Ingram Micro’s profits were dragged down for the second quarter in a row due to problems with an SAP implementation in Australia, the technology distributor said last week.
Net income in the second quarter ended July 2 was US$59.7 million, down from US$67.7 million in the same period last year. The drop “is primarily related to business disruptions associated with transitioning to the new [SAP] system in Australia,” but the issues have now been largely resolved, Ingram Micro said in a statement.
Ingram Micro has been rolling out SAP in various regions for some time. A number of conversions in Europe went quite smoothly, CEO Gregory Spierkel said during a conference call on Thursday.

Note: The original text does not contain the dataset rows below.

Estimated by a model fitted to DFT

Task: estimate the surrogate r²SCAN+rVV10 result for I4/mcm Nb5Ge3(211) deposited on Im-3m W(110).
Answer: W_sep 4.6 J/m²

Task: estimate the surrogate r²SCAN+rVV10 result for I222 Ag2BaSnSe4(001) deposited on C2/c YNbO4(010).
Answer: W_sep 0.5 J/m²

Q: What does surrogate r²SCAN+rVV10 give for Pnma YFeO3(110) on Pnma YScO3(110)?
A: The W_sep is 4.1 J/m².

Task: estimate the surrogate r²SCAN+rVV10 result for P-3m1 Co2AlSi2(0001) deposited on P63/mmc Ti3SiC2(0001).
Answer: W_sep 4.3 J/m²

Task: estimate the surrogate r²SCAN+rVV10 result for Fm-3m Pd(100) deposited on Pbam Ca2SnO4(010) (remark: this method failed a lab check: work of separation).
Answer: W_sep 1.7 J/m²

Q: What does surrogate r²SCAN+rVV10 give for Immm Nb3B4(001) deposited on P4/mmm Sr2Nb5O9(001)?
A: The W_sep is 2.2 J/m².

Task: estimate the surrogate r²SCAN+rVV10 result for Fm-3m NaBr(110) deposited on Pna21 BiInO3(100).
Answer: W_sep 0.8 J/m²

Task: estimate the surrogate r²SCAN+rVV10 result for P213 PtAl(111) deposited on Fm-3m HgF2(111) (remark: this method failed a lab check: work of separation).
Answer: W_sep 3.4 J/m²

But the company is going to delay implementing SAP in Brazil in order to “accommodate continued focus on the country’s operational improvement program currently under way,” he said.
Overall, Ingram Micro will receive long-term benefits from the SAP project that exceed any challenges it faced during the implementation, Spierkel said. “We will have a unified global system that will be the backbone for the company for decades.”
An SAP spokesman largely echoed the sentiment.
“Businesses around the world recognize the value and strategic importance of a consistent core operating platform from SAP,” company spokesman James Dever said in a statement. “The market updates we see are snapshots in time on projects that are central to our customers’ strategic ambitions and will pay off in long-term growth and efficiency.”